All of this smacks of celebrity worship or semicollusion with Schwarzenegger’s Republican campaign (demonstrating just how monolithic Big Media’s POV really is despite the FCC’s recent claims to the contrary). It’s also a case of squeamishness on the part of men (who don’t see a gangbang as any big deal whereas for women it’s another minefield in the Mars/Venus battle of the sexes). Certainly it’s not stupidity deserving a pass (especially since the same forces snuffing out Arnold’s 25-year-old outrageous past are fanning the flames of Cruz Bustamante’s long-ago collegiate affiliation with MEChA).
What’s going on here is easy to explain to anyone familiar with Hollywood: The Schwarzenegger campaign is the replica of the worst kind of movie junket, replete with the same media manipulation, controlled access and make-believe message. No wonder the only debate Arnold wants to join is the one that submits all questions in advance. That’s a comfortable setting for an actor accustomed to memorizing lines.
On Fox News Sunday, Schwarzenegger’s skin-mag admissions were not discussed. Meanwhile, ABC News reportedly is delaying an on-camera interview with a former Mr. Universe, now a Caribbean newspaper publisher, accusing Schwarzenegger of making insensitive racial comments years ago, like “If you gave these blacks a country [like South Africa] to run, they would run it down the tubes.”
This week, Gloria Allred was booked on MSNBC’s The Abrams Report, but only to talk about the Laci Peterson murder and not to repeat the R word (“sounds as though it was a rape”) she expressed to the L.A. Weekly last week about the gangbang. “The press for the most part is reducing it to a footnote,” Allred complained on Tuesday.
And, one day after he denounced California’s Democratic Party chairman, Art Torres, for raising the P word (“sexual predator”) during a screaming match on KNX radio with Schwarzenegger campaign chair, Representative David Dreier, MSNBC’s Chris Matthews — broadcasting from the left coast through the October 7 election — could deliver no better qualified Californian to discuss the recall than, get this, ex-Nixon cohort and Ferris Buehler bit-part player and game-show host Ben Stein.
And that’s not even counting all the hours upon hours of local right-wing talk-radio time whose suck-up interviews (yes, KABC’s Larry Elder and KFI’s John and Ken, we’re talking about you) Schwarzenegger has used like paid advertising.

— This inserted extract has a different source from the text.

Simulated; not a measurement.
{"series": "Loss of Me from GeMeₙF₄₋ₙ as a radical, in the gas", "what_changes": "the number of Me ligands, n", "about": "These values are gathered from the members' own records, and the series may have further members that aren't given here. A pair of members is compared in the methods that have both. The methods disagree on it if two put it in opposite orders, each by more than any stated margin, and it's otherwise too close to tell if one is within that margin. Signs are counted likewise. A percentage is null where the mean size is within the margin. Agreement between methods doesn't show that they're right.", "quantities": [{"quantity": "the reaction's enthalpy at 298 K, in kJ/mol", "methods_and_checks": ["Single points, in Gaussian bases, on PBE0-D3(BJ) structures, with shared vibrational and spin–orbit terms. CCSD(T) is in a triple-zeta basis, with MP2's correction to quadruple zeta. A member may never have been made. The check that follows covers only the members that are marked as within it. On 36 measured main-group bond enthalpies (nearly all to H, halogens or alkyls, and none of them to Ga or In), ωB97M-V is off by a mean of 10 kJ/mol (3.1%), and passes the marks that were set beforehand."], "members": [{"member": "GeMeF3", "note": "It's within the check.", "ωB97M-V": 357.8, "PBE0-D3(BJ)": 351.5, "r²SCAN-D4": 333.5, "ωB97M(2)": 365.7, "CCSD(T)": 370.2}, {"member": "GeMe2F2", "note": "It's within the check.", "ωB97M-V": 342.2, "PBE0-D3(BJ)": 335.2, "r²SCAN-D4": 317.1, "ωB97M(2)": 350.6, "CCSD(T)": 351.3}, {"member": "GeMe3F", "note": "It's within the check.", "ωB97M-V": 340.3, "PBE0-D3(BJ)": 332.5, "r²SCAN-D4": 315.2, "ωB97M(2)": 348.0, "CCSD(T)": 346.0}, {"member": "GeMe4", "note": "It's within the check.", "ωB97M-V": 337.6, "PBE0-D3(BJ)": 328.8, "r²SCAN-D4": 312.0, "ωB97M(2)": 344.4, "CCSD(T)": 340.0}], "agreement": {"margin": 4.0, "all methods": {"on_each_member's_sign": {"agree": 4, "disagree": 0}, "on_each_pair's_order": {"agree": 4, "disagree": 0, "too_close_to_tell": 2}}, "PBE0-D3(BJ) against ωB97M-V": {"on_each_member's_sign": {"agree": 4, "disagree": 0}, "on_each_pair's_order": {"agree": 4, "disagree": 0, "too_close_to_tell": 2}, "mean_difference": -7.48, "mean_absolute_difference_as_percent_of_the_mean_size": 2.2, "mean_absolute_difference_in_changes_between_members_as_percent_of_their_mean_size": 13.3}, "r²SCAN-D4 against ωB97M-V": {"on_each_member's_sign": {"agree": 4, "disagree": 0}, "on_each_pair's_order": {"agree": 4, "disagree": 0, "too_close_to_tell": 2}, "mean_difference": -25.0, "mean_absolute_difference_as_percent_of_the_mean_size": 7.3, "mean_absolute_difference_in_changes_between_members_as_percent_of_their_mean_size": 6.2}, "ωB97M(2) against ωB97M-V": {"on_each_member's_sign": {"agree": 4, "disagree": 0}, "on_each_pair's_order": {"agree": 4, "disagree": 0, "too_close_to_tell": 2}, "mean_difference": 7.7, "mean_absolute_difference_as_percent_of_the_mean_size": 2.2, "mean_absolute_difference_in_changes_between_members_as_percent_of_their_mean_size": 8.0}, "CCSD(T) against ωB97M-V": {"on_each_member's_sign": {"agree": 4, "disagree": 0}, "on_each_pair's_order": {"agree": 4, "disagree": 0, "too_close_to_tell": 2}, "mean_difference": 7.4, "mean_absolute_difference_as_percent_of_the_mean_size": 2.1, "mean_absolute_difference_in_changes_between_members_as_percent_of_their_mean_size": 53.4}}}, {"quantity": "the length of the bond that breaks, in Å", "methods_and_checks": ["Relaxed in PBE0-D3(BJ), in the DFT code. On 33 measured gas-phase bond lengths, PBE0-D3(BJ) is off by a mean of 0.009 Å (0.5%), and passes the marks that were set beforehand."], "members": [{"member": "GeMeF3", "PBE0-D3(BJ)": 1.904}, {"member": "GeMe2F2", "PBE0-D3(BJ)": 1.919}, {"member": "GeMe3F", "PBE0-D3(BJ)": 1.936}, {"member": "GeMe4", "PBE0-D3(BJ)": 1.952}]}]}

While in the pages of the Los Angeles Times, even just the semblance of a debate has been ripped out of news reporters’ hands and relegated to the marginal turf of columnists.
Then there’s what Hollywood likes to call the “character arc” that’s written into the best scripts. So this recall could be a referendum on how much of a “work in progress” voters will tolerate in their candidates, especially one that’s a movie star. Supporters argue that Schwarzenegger’s flip-flopping on the issues is merely part of his maturation process. But that doesn’t explain going back on pledges not to take special-interest money or attack his opponents personally. It also doesn’t excuse remembering, then forgetting, then remembering again, giving that 1977 Oui magazine interview.